1997-08-11 - Comments on PGP5.0 OCR (was Re: fyi, pgp source now available , internationally)

Header Data

From: Mark Grant <mark@unicorn.com>
To: cypherpunks@toad.com
Message Hash: 8c9ff180f98e0c8d5a0a1987e7531363343ceed394624908e11848f9db898c46
Message ID: <Pine.LNX.3.91.970811105552.3203A-100000@cowboy.dev.madge.com>
Reply To: N/A
UTC Datetime: 1997-08-11 10:57:31 UTC
Raw Date: Mon, 11 Aug 1997 18:57:31 +0800

Raw message

From: Mark Grant <mark@unicorn.com>
Date: Mon, 11 Aug 1997 18:57:31 +0800
To: cypherpunks@toad.com
Subject: Comments on PGP5.0 OCR (was Re: fyi, pgp source now available , internationally)
Message-ID: <Pine.LNX.3.91.970811105552.3203A-100000@cowboy.dev.madge.com>
MIME-Version: 1.0
Content-Type: text/plain

Charlie Root (root@cypherpunks.campsite.hip.nl) wrote:

(The former no longer seems to work, presumably because the machine is
packed up and on its way home.)

I just wanted to make a few comments on the proofreading, in case anyone
feels like releasing software in a similar manner in future:

The original printed and OCR-ed source gave a single checksum for each
page, with four bits per line. It also ignored whitespace except in
strings and comments. This meant that people could rapidly process the
majority of the code to produce something which wasn't terribly pretty but
functioned correctly. However, because there were only four bits per line
an incorrect line could pass the checksum; this would still be detected
because the checksums were chained, but it could mean that when an error
was detected you had to check several lines to find the invalid one. 

Presumably because of this the OCR-ed pages at HIP included a per-line
checksum. This was good... but... it also checksummed the whitespace. 
This wasn't a problem in theory, because tabs were indicated by a special
character. However, most lines had both tabs *and* spaces and there was no
way to see where the spaces were because they were overrriden by the tab
(e.g. "mov<sp><tab>ax,23<sp><sp><tab><sp><tab>; Stuff"). As a consequence
the proofreading went very slowly until some valiant folks (who may or may
not wish to be identified, so I won't) worked overnight to put together a
program to brute-force the checksum by trying all possible combinations of
tabs and spaces until it found the right one. 
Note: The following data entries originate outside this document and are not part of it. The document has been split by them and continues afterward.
# Output of a DFT surrogate

Q: What does ML-r2SCAN+rVV10 give for GaMg₆LiSi₁₆O₄₀ (Cmcm)?
A: The volume is 11.8 Å3/atom.

Task: estimate the ML-r2SCAN+rVV10 result for HfGeCu (P4/nmm).
Answer: Debye temperature (Θ_D) 364 K

Q: What does ML-DFT-r2SCAN give for ordered Hf₀.₉₃₇₅Zr₀.₀₆₂₅O₂ (P1)?
A: The phonon free energy at 200 K is 58.3 meV per atom.

Task: estimate the ML-DFT-r2SCAN result for Sc2Mn4Fe3Pb3C3 (Pm).
Answer: ε_2 at 633 nm 19.9

Q: What does ML-r2SCAN+U+rVV10 shifted to the HSE06 gap give for VMn₃I₈ (R3̄m)?
A: The direct optical absorption onset E_onset at 1 μm⁻¹ is 3.69 eV.

Q: What does ML-r2SCAN+rVV10 give for BaLiAuSb2 (P-4m2)?
A: The elastic anisotropy (universal index) is 0.45.

Task: estimate the ML-r2SCAN+rVV10 result for Ta₃CrSe₈ (P6̄m2).
Answer: Poisson's ratio 0.256

Task: estimate the ML-DFT-r2SCAN result for Sc₄CaO₇ (Pmn2₁).
Answer: maximum effective transverse piezoelectric coefficient e_31,f 1.45 C/m2

Q: What does ML-DFT-r2SCAN give for Ni₃YSr₂Ge₄ (P4̄m2)?
A: The longitudinal sound velocity is 4.67 km s⁻¹.

Task: estimate the ML-DFT-HSE06 result for InKO₂ (I4̄2d).
Answer: ρ_calc 4.07 g/cm^3

Q: What does ML-DFT-r2SCAN give for VRbK₂Se₄ (P4̄3m)?
A: The r2SCAN band gap without spin-orbit coupling is 1.46 eV.

Task: estimate the ML-DFT-r2SCAN result for CrNi9Sb3 (P-1).
Answer: λ × ρ_0 22.7 ×10⁻¹⁶ Ω m²

Task: estimate the ML-r2SCAN+rVV10 result for a Pt(111)/TaC(100) stack.
Answer: Φ(Pt) − Φ(TaC) 2.20 eV

Q: What does ML-DFT-r2SCAN give for Ba2Rh4As3Sb (P-4m2)?
A: The absorption cross section per particle volume (C_abs/V) for a small sphere immersed in water, 700 to 1350 nm is 7.23 μm²/μm³.

Q: What does ML-DFT-r2SCAN give for RuNi₂La₈ (C2/m)?
A: The product of resistivity and electron mean free path along the most favourable axis is 22.9 ×10⁻¹⁶ Ω m².

Task: estimate the ML-DFT-r2SCAN result for CuLa₃P₃ (P4/mmm).
Answer: shear wave velocity 2.85 km s⁻¹

Q: What does ML-DFT-HSE06 give for the (100) face of CuTi₂O₁₀As₂ (P2₁/c) (from the bulk band edges)?
A: The electron affinity (EA) is 5.24 eV.

Task: estimate the ML-DFT-r2SCAN result for the (201) face of SrGe₂O₅ (Pbam) (from the bulk band edges).
Answer: electron affinity (EA) 3.52 eV

Q: What does ML-DFT-r2SCAN give for amorphous Fe₆₆Nb₈B₂₆ (remark: a learned potential made the glass)?
A: The mean nearest-neighbour bond distance is 2.472 Å.

Q: What does ML-DFT-r2SCAN give for Cr₃Ru₇ (C2/m)?
A: The absorption cross section per particle volume (C_abs/V) for a small sphere immersed in water, 400 to 700 nm is 6.93 μm²/μm³.

Task: estimate the ML-DFT-r2SCAN result for CrNiPt6 (P4/mmm).
Answer: interband part of Im ε(ω) at a photon energy of 0.5 eV 133

Q: What does ML-DFT-r2SCAN give for RhCo7 (P4/mmm)?
A: The reflectance at a wavelength of 633 nm is 65.1 %.

Task: estimate the ML-DFT-r2SCAN result for Zn8Ag6PtO19 (Cmm2).
Answer: E 108 GPa

Q: What does ML-DFT-r2SCAN give for AlZnSc₄ (F4̄3m)?
A: The interband part of Im ε(ω) at a photon energy of 1.5 eV is 27.0.

Task: estimate the ML-DFT-r2SCAN result for Y2Zn2FeCu (Cm).
Answer: elastic modulus c12 52 GPa

Q: What does ML-DFT-r2SCAN give for Zn₄CuCa₂Si₃ (P4̄m2)?
A: The lowest bulk plasmon energy is 14.2 eV.

Task: estimate the ML-DFT-r2SCAN result for Pd2Mo (P2).
Answer: elastic modulus c33 358 GPa

Task: estimate the ML-DD-r2SCANH with spin-orbit coupling result for Sc₅RbSe₈ (C2/m).
Answer: lowest direct band-to-band transition energy minus band gap in DD-r2SCANH 0.259 eV

Q: What does ML-DFT-r2SCAN give for Rh₉VTi₂ (P4/mmm)?
A: The product of resistivity and electron mean free path along the most favourable axis is 8.5 ×10⁻¹⁶ Ω m².

Task: estimate the ML-r2SCAN+rVV10 result for Cr₂AuTe₄ (Fd3̄m).
Answer: ρ_calc 7.36 g/cm^3

Task: estimate the ML-DFT-r2SCAN result for BMgVO5 (P21/c) (at 300 K).
Answer: phonon frequency at which cumulative κ_lat reaches 90% of the total 205 cm^-1

Q: What does ML-r2SCAN+U give for Np₃CuK₄O₁₂ (Im3̄m)?
A: The maximum local spin magnetic moment μ_spin within a sphere is 0.99 μ_B.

So for a future effort could we please have the per-line checksums but
ignore the whitespace unless it's important (e.g. comments and strings
again)? Or if you want to ensure that the whitespace is identical between
versions, please either strip out unneccesary spaces or use a special
character for them so we can see precisely where they are. If all we want
is functioning code, then it doesn't have to look pretty; we can feed it
through a code prettifier like indent when it's functionally correct.